Yesterday was one of the finest days in Boston: Marathon Monday. Spectators line the streets from Hopkinton to Copley Square to send good energy to the tens of thousands of runners who take on the challenge of Heartbreak Hill and the rest of the 26.2 miles. Though I doubt I’ll ever run a marathon (half-marathons are more my style), I can relate to the anxiety, energy and joy that come from finishing a big race.
This year, with Marathon Monday the same as Easter Monday, I was focused on the completion of another endurance event: Lent. (Yes, I know there are negative theological and pastoral implications to comparing Lent to a marathon, but stay with me.)

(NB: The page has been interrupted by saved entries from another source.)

1. amorphous In-Ga-Zn oxide (In:Ga:Zn = 2:1:3), O atom (bonded to 1 In, 1 Ga and 1 Zn; 2.82 Å from the defect) at an O vacancy holding one H (charge -1; as H on metal; the missing O was bonded to 2 In, 1 Ga and 1 Zn; nearest metals In at 2.1 Å, Zn at 2.1 Å, Ga at 2.1 Å, In at 2.2 Å and Zn at 3.3 Å): HSE06 on r2SCAN geometries (remark: such values missed their lab check; a learned potential made the glass; metals trap two of the electrons, and in HSE06 such forms are almost never as stable as charge +1; includes a lasting rearrangement of the glass; the sign means little, as η is near 1) quadrupole coupling C_Q of ¹⁷O -2.84 MHz
2. CH3NCH surface species on a TaSi2(10-12) slab with silicon termination: RPBE//rev-vdW-DF2 (remark: the same calculation in rev-vdW-DF2 missed its lab check) formation energy (against CH4(g), NH3(g) and H2(g)) 2.81 eV
3. gaseous GeCl2(NMe3), name: dichloro(trimethylamine)germanium: ωB97M-V without VV10//ωB97X-D3(BJ) dipole moment 6.09 D
4. dissociative electron capture by gaseous AlOBr to give AlBr + O⁻: r2SCAN-D4//ωB97X-D3(BJ) (remark: not checked against measurements) thermochemical threshold energy at 0 K 3.09 eV
5. nitrogen vacancy (V_N) in the vicinity of the Al2O3/GaN(0001) interface, 1.5 Å into GaN from interface 1, Ga-polarity (0001) face of GaN touching Al2O3, 4 bonds to Ga: r²SCAN (remark: one site in one model; a metastable level in HSE06; the defect moves or rebonds away from this site; includes a wider rearrangement of the stack; not converged with the cell's size; the same calculation in HSE06 missed its lab check) transition level above valence band of GaN (+3/+2) 1.34 eV
6. amorphous SiO2/amorphous InGaZnO4 heterostructure, O atom (bonded to 2 Ga at 1.84 Å and 1 In at 2.34 Å; 1.7 Å from the defect's centre; 3.9 Å into the amorphous InGaZnO4 from the interface) at a Ga vacancy with added H (charge -2; 2.9 Å into the amorphous InGaZnO4 from the interface) in a stack: HSE06 (remark: one small model of the interface; includes a wider rearrangement of the stack) intrinsic-atomic-orbital (IAO) charge of O (ground state) -0.80 e
7. Si(110), with one H on each top Si atom, etch step (*Si)(*SiH)2SiF + F2(g) → (*Si)(*SiH)SiF2 + *SiHF (F2 breaking the Si-Si chain bond), 1.25 nm² cell: r2SCAN+rVV10 (remark: the molecule's second half may instead land elsewhere or escape) length of the new Si-F bond in the product (shorter of two) 1.61 Å, length of the new Si-F bond in the product (longer of two) 1.62 Å
8. Cu substituting for Mo in amorphous Mo2C, mean of the per-site values: RPBE on r2SCAN geometries (remark: not checked against measurements; a learned potential made the glass; sites were chosen for an easy hop of the host's atom) binding energy to a neighbouring Mo vacancy (positive if they attract) 0.21 eV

This Lent marked the 13th year I gave up alcohol. In addition to that commitment, I usually add in a few other things that vary from year to year: this year I abstained from the desserts in the faculty lunch room, and took Facebook and Twitter off my phone. I tried using a Lenten devotional my husband brought home from church, but it didn’t do it for me. I prayed every morning with the Living Lent emails from Loyola Press. I went to confession.
When the Triduum rolled around I felt healthy and refreshed. I felt like God had used my sacrifices to clear away some of the junk that gets jumbled up inside me so that I could be more focused on what matters.
And then, as it turned out, I got pretty focused on social media Easter weekend and spent too much time fooling around on Twitter and Instagram, too much mental energy worrying about likes and retweets, and I felt like I was back at square one in terms of spiritual clarity. At what should have been a finish line I felt like nothing I had done had accomplished anything and I was the same mess I had always been.
Which, of course, I am. Such is the frustration and the glory of Lent (and all our other attempts at self-renewal). Yes, we get to try again year after year, but that’s because we have to. I long for the tidy demarcation of a finish line, but in the end am relieved that there isn’t a line of accomplishment we have to cross in our spiritual development. If there were I would be just as likely to flop over it vomiting as I would be to trot across triumphantly.
I hope you had a fruitful Lent and joyful Easter, and that wherever you are on your journey you are running with your head held high. Happy Easter.